Since one benefit to the new Kindle with U.S. and International Wireless, $279, is to allow Americans to buy a Kindle that works when they leave the country, it seems natural that Canada would be among the 100 countries in which the upcoming device will work. After all, the northern neighbor to the U.S. is the second most-visited country by Americans, after Mexico—where the new device will work. Further, many Canadians are eager to buy Amazon's e-book reader, having heard a lot about it from news sources south of the border, including Consumer Reports.

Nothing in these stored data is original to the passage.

Estimates from a network trained on simulations for known or invented materials (not calculations):

film of YF3 (101) on Ag2GeO3 (001)
functional: ML-r²SCAN+rVV10 with HSE06 band edges
valence band offset of YF3 with respect to Ag2GeO3: -4.34 eV

film of Cs2ZrCl6 (110) on ZnF2 (100)
functional: ML-r²SCAN+rVV10 with HSE06 band edges
valence band offset of Cs2ZrCl6 with respect to ZnF2: 1.83 eV

film of SrF2 (111) on MgB9N (0001), coincidence cell 2
functional: ML-r²SCAN+rVV10 with HSE06 band edges
valence band offset of SrF2 with respect to MgB9N: -5.18 eV

film of CaMg2Sb2 (0001) on ThCl4 (101)
functional: ML-r²SCAN+rVV10 with HSE06 band edges
valence band offset of CaMg2Sb2 with respect to ThCl4: 4.50 eV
Values estimated by a neural network for materials that may not exist

Calculations on Pd2GaAl2 (space group P4/mbm) with ML-DFT (r2SCAN) yield a R(633 nm) of 62.7 %.
Calculations on NbRu2O6 (space group P42/mnm) with ML-r²SCAN+U yield a R(633 nm) of 28.8 %.
With ML-DFT (r2SCAN), we obtain for SrCu4Ge2 (space group Cmmm) a R(633 nm) of 51.9 %.
Calculations on La8Ir3AuTe4 (space group R-3m) with ML-r²SCAN+rVV10 yield a R(633 nm) of 28.2 %.
With ML-DFT (r2SCAN), we obtain for V6AlAs (space group Pm-3) a R(633 nm) of 60.3 %.
With ML-DFT (r2SCAN), we obtain for Ba2Ag4Si3Al (space group P-4m2) a R(633 nm) of 54.8 %.
With ML-DFT (r2SCAN), we obtain for La3CuAl6Ge4 (space group Imm2) a R(633 nm) of 56.2 %.
With ML-DFT (r2SCAN), we obtain for Hf3ZrMn6Fe4Rh2 (space group P-6m2) a R(633 nm) of 57.5 %.
Calculations on Ca3LuB24 (space group Cmmm) with ML-DFT (r2SCAN) yield a R(633 nm) of 18.5 %.
Calculations on MgZrSb2 (space group R-3m) with ML-DFT (r2SCAN) yield a R(633 nm) of 42.6 %.
With ML-DFT (r2SCAN), we obtain for Hf3InCN (space group P-3m1) a R(633 nm) of 54.4 %.
Calculations on ZrI3 (space group Imm2) with ML-r²SCAN+rVV10 yield a R(633 nm) of 16.8 %.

ML estimates.

1. cryolite (sodium aluminum hexafluoride): ML-r2SCANh ε∞ 1.86
2. B1 Mg2 O5 Sc1 [No. 156], (0001)-oriented surface: ML-r2SCAN+rVV10 surface energy 1.03 J/m2
3. amorphous lanthanum aluminum silicon oxynitride (La0.42Al0.36Si0.22O0.723N0.591): ML-r2SCAN with HSE06's shift (remark: a learned potential made the glass; this method failed a lab check) estimated E_Tauc 3.83 eV
4. amorphous Se0.55W0.29Ag0.16: ML-r2SCAN+rVV10 (remark: a learned potential made the glass) formation energy -0.26 eV atom⁻¹
5. RhCu intermetallic [No. 156], (0001)-oriented surface: an ML model of the study of adsorption in HSE06+D4 (starting from r2SCAN+rVV10's structures) HSE06+D4 adsorption energy of oxygen 0.78 eV
6. amorphous As27Sb12Te61: an ML model of a learned potential density 5.68 g/cm^3
7. O22 Se1 W7 [No. 182], (10-10)-oriented surface: ML-r²SCAN surface energy 0.65 J/m2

Alas, Canada remains out in the Kindle cold, at least for now. While Amazon is "excited to now ship the Kindle" to most European and Asian nations and the likes of Kiribati, Rwanda, and the Seychelles, Canada joins Afghanistan and Niger as among the select places in which you can't yet buy or use the device.
Amazon does say it's "working to make Kindle available to our Canadian customers as soon as possible." Likely translation: They're continuing to negotiate with potential Canadian wireless carriers on terms for allowing Kindles to connect to their network. (All Kindles come with a lifetime connection to a wireless service included in the price, in order to download books and other content. In the U.S., Kindles connect to the Sprint network.)
Given that Canadian wireless providers use the same basic technologies as their U.S. counterparts, those talks probably have less to do with technology than with money. Canadian wireless rates are often higher than in the U.S., a gap that raised ire with Canadians when the iPhone first launched there, for example. It may be taking a while for Amazon to find a carrier north of the border whose charges they can swallow.
We'll stay on the Canada/Kindle story as it develops. In part, that's because we have a large number of Canadian subscribers, for which we provide Canadian versions of the Ratings in many product categories (available to subscribers). Plus, I'm Canadian myself—an expat who's lived in New York for the past 16 years--and I have friends up north who keep asking me about the device. —Paul Reynolds.